## Task statement
Using the memoir excerpt about a first stack of 45s, explain why "Have You Ever Seen the Rain?" became the writer's favorite of the three Creedence Clearwater Revival songs. Answer in one to three sentences.

## Document passage
Soon after, my father came home from work and presented me with a stack of worn and scratched 45s. “These are for you,” he said. A colleague of his at work had a part-time business in jukeboxes, and these records, my first, were the veritable workhorses sent out to graze after spending months or even years in service on jukeboxes in pubs and clubs around town.
I played all those that could still be played. Three stood out, and they were all by Creedence Clearwater Revival — Green River, Who’ll Stop the Rain and Have You Ever Seen the Rain? The last of these became my favourite. It was slower than the other two, and seemed to have a glory or majesty to its melody and lyric line that went straight to my heart. But beyond the genius of the song, it was the voice of its singer (and songwriter), John Fogerty, that really got to me. It had a size and force that took up all the space coming out of those tiny speakers. I was enthralled by it, and would spend hours playing the record over and over again, digging the rasp, the croon, the side-of-the-mouth joy of his singing.
Listening to the record now, I hear the band more. The drummer, Doug Clifford, and the bassist, Stu Cook, especially. What a rhythm section! They are high in the mix, bed-rocking everything Fogerty has put into the song. Clifford is strong and steady, with great fills and accents around the chorus; Cook is warm and melodic. It’s a surprisingly stripped-back sound, letting bass and drums lead, with all other instrumentation around the edges. And, of course, there’s Fogerty. I love him as always, but I hear him in the picture — one part of the band.

## Supplied information
0.7773], ["O", 0.2037, 0.7989, 0.8961], ["Ca", 0.3089, 0.5863, 0.4954], ["O", 0.0636, 0.498, 0.6313], ["O", 0.2658, 0.3577, 0.6385], ["Ca", 0.045, 0.5347, 0.566], ["O", 0.0572, 0.291, 0.9467], ["Si", 0.1125, 0.1338, 0.8566], ["Si", 0.3682, 0.8308, 0.4759], ["O", 0.1726, 0.1694, 0.4404], ["O", 0.4266, 0.199, 0.9038], ["O", 0.758, 0.6866, 0.5161], ["O", 0.9789, 0.011, 0.6604], ["O", 0.1503, 0.5891, 0.9706], ["O", 0.1947, 0.0423, 0.9568], ["O", 0.086, 0.0913, 0.7485], ["Ca", 0.3634, 0.0647, 0.5335], ["Ca", 0.8216, 0.2972, 0.495], ["O", 0.2803, 0.2745, 0.7172], ["O", 0.0195, 0.6929, 0.6696], ["O", 0.5895, 0.1536, 0.9709], ["O", 0.3344, 0.9618, 0.7701], ["Ca", 0.8192, 0.3451, 0.6693], ["Ca", 0.5096, 0.6099, 0.7272], ["Si", 0.3388, 0.2532, 0.6243], ["Ca", 0.0169, 0.9537, 0.5948], ["Ca", 0.7793, 0.8937, 0.7745], ["Ca", 0.3868, 0.9753, 0.8294], ["O", 0.7477, 0.2401, 0.7955], ["O", 0.9629, 0.8633, 0.5439], ["O", 0.995, 0.9361, 0.4628], ["O", 0.9658, 0.4379, 0.8076], ["Ca", 0.1107, 0.9336, 0.5108], ["O", 0.3498, 0.3429, 0.9789], ["Si", 0.6938, 0.2105, 0.7536], ["O", 0.3744, 0.2733, 0.5802], ["Ca", 0.4936, 0.2948, 0.4863], ["Ca", 0.0557, 0.9268, 0.7837], ["O", 0.4479, 0.2145, 0.647]]}, "definitions": "The barrier for holes is the channel's valence edge less the insulator's, and that for electrons is the insulator's conduction edge less the channel's. By our own rule, the glass's valence edge passes over one filled level for every 20 anions, which in oxides usually puts it 0.2 to 0.7 eV under the highest, and with nitrogen can put it further. Its conduction edge passes over up to as many empty levels that are spread over fewer than ten atoms.", "run_times": ["r²SCAN and HSE06 on the channel's crystal in our DFT code (8 atoms): 28 s on 16 vCPUs (AMD EPYC).", "melt, quench and vibrations of the glass with PET-MAD, 6 runs (115 atoms): 1,193 to 2,113 s each on 4 vCPUs (Intel Xeon).", "r²SCAN relaxation of the glass in our DFT code, 6 runs (115 atoms): 186 to 749 s each on 16 vCPUs (AMD EPYC).", "levels of the glass in our DFT code, once with HSE06 and twice with dielectric-dependent PBE0, 6 runs (115 atoms): 310 to 515 s each on 16 vCPUs (AMD EPYC).", "melt and quench of the insulator on the channel with PET-MAD, 10 runs (254 atoms): 796 to 2,909 s each on 16 vCPUs (AMD EPYC, Intel Xeon).", "r²SCAN relaxation of the stack in our DFT code, 10 runs (254 atoms): 269 to 542 s each on 16 vCPUs (AMD EPYC, Intel Xeon)."]}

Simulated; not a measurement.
{"formula": "BaPd(IO3)4", "space_group": "P1", "property": "relaxed structure and ground state", "method": {"name": "LAK", "program": "VASP 6.6.1", "in_general": "The crystal is relaxed with density functional theory in VASP, a plane-wave PAW code, using LAK, a meta-GGA functional, with spin. DFT starts from a learned potential's guess (PET-MAD or PET-OMat) where that lies near the starting structure, and from the starting structure too where the guess goes far. A few collinear magnetic orders are tried wherever a moment survives, and the relaxation keeps the starting symmetry unless such an order lowers it. All this is at 0 K, for perfectly ordered crystals, without zero-point energy, spin–orbit coupling, a Hubbard U or long-range dispersion forces. VASP gives the energies, forces and stresses, and our own optimiser moves the atoms and the cell, with the stress corrected for the finite cutoff."}, "structure": {"cell": {"a": 5.842, "b": 7.431, "c": 8.295, "alpha": 105.38, "beta": 95.14, "gamma": 111.99}, "sites": [["Ba", "1a", -0.0051, -0.0003, 0.0069], ["Pd", "1a", 0.2165, 1.0001, 0.4743], ["I", "1a", 0.2986, 0.6963, 0.6932], ["I", "1a", 0.305, 0.6406, 0.1765], ["I", "1a", 0.6056, 0.3432, 0.8492], ["I", "1a", 0.6823, 0.3089, 0.3442], ["O", "1a", 0.0312, 0.3971, 0.0946], ["O", "1a", 0.0821, 0.786, 0.5947], ["O", "1a", 0.1106, 0.7874, 0.2372], ["O", "1a", 0.1692, 0.703, 0.8838], ["O", "1a", 0.2934, 0.2204, 0.7024], ["O", "1a", 0.341, 0.2111, 0.3491], ["O", "1a", 0.4218, 0.6358, 0.3826], ["O", "1a", 0.4741, 0.2999, 0.0329], ["O", "1a", 0.576, 0.9376, 0.7757], ["O", "1a", 0.6294, 0.6012, 0.8888], ["O", "1a", 0.6957, 0.0686, 0.2357], ["O", "1a", 0.814, 0.3455, 0.5618]], "relaxed_in": "LAK", "starting_structure": "a measured one from the Crystallography Open Database", "before_relaxation": {"space_group": "P1", "cell": {"a": 5.753, "b": 7.33, "c": 8.119, "alpha": 105.49, "beta": 94.39, "gamma": 112.42}, "sites": [["Ba", "1a", 0, 0, 0], ["Pd", "1a", 0.2128, 0.9973, 0.4757], ["I", "1a", 0.2985, 0.6913, 0.6889], ["I", "1a", 0.3077, 0.6441, 0.1756], ["I", "1a", 0.6072, 0.3428, 0.8489], ["I", "1a", 0.6821, 0.307, 0.3455], ["O", "1a", 0.0314, 0.3975, 0.0949], ["O", "1a", 0.0744, 0.7745, 0.5884], ["O", "1a", 0.1074, 0.7906, 0.2329], ["O", "1a", 0.1694, 0.6942, 0.8845], ["O", "1a", 0.2884, 0.212, 0.7066], ["O", "1a", 0.3424, 0.2166, 0.3568], ["O", "1a", 0.4244, 0.6466, 0.3865], ["O", "1a", 0.4844, 0.3097, 0.0453], ["O", "1a", 0.5784, 0.938, 0.7711], ["O", "1a", 0.6264, 0.6029, 0.8772], ["O", "1a", 0.6944, 0.0628, 0.227], ["O", "1a", 0.8134, 0.3406, 0.5641]]}}, "values": {"volume_Å3_per_atom": 17.48, "density_g_per_cm3": 4.98, "formation_energy_eV_per_atom": -0.827, "band_gap_eV": 2.35, "least_direct_gap_eV": 2.39, "magnetic_order": "none"}, "measured": ["Measured at an unlisted temperature: a = 5.753 Å, b = 7.330 Å, c = 8.119 Å, α = 105.49°, β = 94.39° and γ = 112.42° (Sun et al., Inorganic Chemistry, 2010; COD 4316840). The relaxed volume is 5.3% larger. In the measured cell, the relaxed fractional coordinates put every atom within 0.11 Å of its measured place."], "notes_on_the_results": {"notes": ["Relaxed BaPd(IO₃)₄: space group P1, 18 atoms in the primitive cell, 17.48 Å³ per atom, 4.98 g/cm³", "Neighbours: Ba has 10 O (8 at 2.76 to 2.97 and 2 at 3.54 to 3.60 Å) [2 more O at 4.14 to 4.16 Å]. Pd has 4 O (1 at 2.03, 1 at 2.04 and 2 at 2.05 Å) [PdO₄ square, angles 85 to 94°]. I1, I2, I3 and I4 have 3 O at 1.80 to 1.86 Å [IO₃ trigonal pyramid]. O1, O4, O8, O9, O10 and O11 have 1 I at 1.81 to 1.82 Å and 1 Ba at 2.76 to 2.80 Å. O2 and O5 have 1 I at 1.85 to 1.86 Å, 1 Pd at 2.03 to 2.05 Å (I–O–Pd 120 to 122°) and 1 Ba at 3.54 to 3.60 Å. O3 and O6 have 1 I at 1.86 Å, 1 Pd at 2.04 to 2.05 Å (I–O–Pd 116 to 119°) and 1 Ba at 2.96 to 2.97 Å. O7 and O12 have 1 I at 1.80 to 1.81 Å. The shortest Ba–I distance is 3.96 Å and Ba–Pd 3.97 Å.", "Formation energy: −0.827 eV per atom, from bcc Ba (space group Im-3m), fcc Pd (space group Fm-3m, ferromagnetic in LAK, unlike the real metal), solid I₂ (space group Cmce) and O₂ molecules.", "Magnetism: no moments survive from a start with parallel spins.", "Band gap (LAK): 2.35 eV, indirect, from the zone-boundary point k = (0, 0, 0.5) to the zone-boundary point k = (0.5, 0, −0.5). The least direct gap is 2.39 eV, at the zone-boundary point k = (0.5, 0, −0.5). Here k is in the reciprocal axes of the conventional cell."]}, "run_times": {"this_calculation": ["VASP, LAK single point (18 atoms, 24 k-points, spin-polarised, light settings): 6.9 min on 4 vCPUs (AMD EPYC).", "VASP, LAK single point (18 atoms, 72 k-points): 3.1 min on 16 vCPUs (AMD EPYC).", "The learned potential PET-OMat, finite-difference Hessian to precondition DFT's relaxation (18 atoms): 15 s on 4 vCPUs (AMD EPYC).", "VASP, LAK relaxation (18 atoms, 24 k-points, 7 steps): 7.6 min on 16 vCPUs (AMD EPYC).", "VASP, LAK single point with band energies (18 atoms, 36 k-points, bands at 230 k-points): 13 min on 16 vCPUs (AMD EPYC).", "Together these used 6.7 vCPU-hours."]}}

## Final answer
It was slower than "Green River" and "Who'll Stop the Rain," and its melody and lyric line seemed to have a glory or majesty that went straight to the writer's heart. Beyond the song itself, John Fogerty's voice had a size and force that filled the tiny speakers, and that voice is what really got to the writer.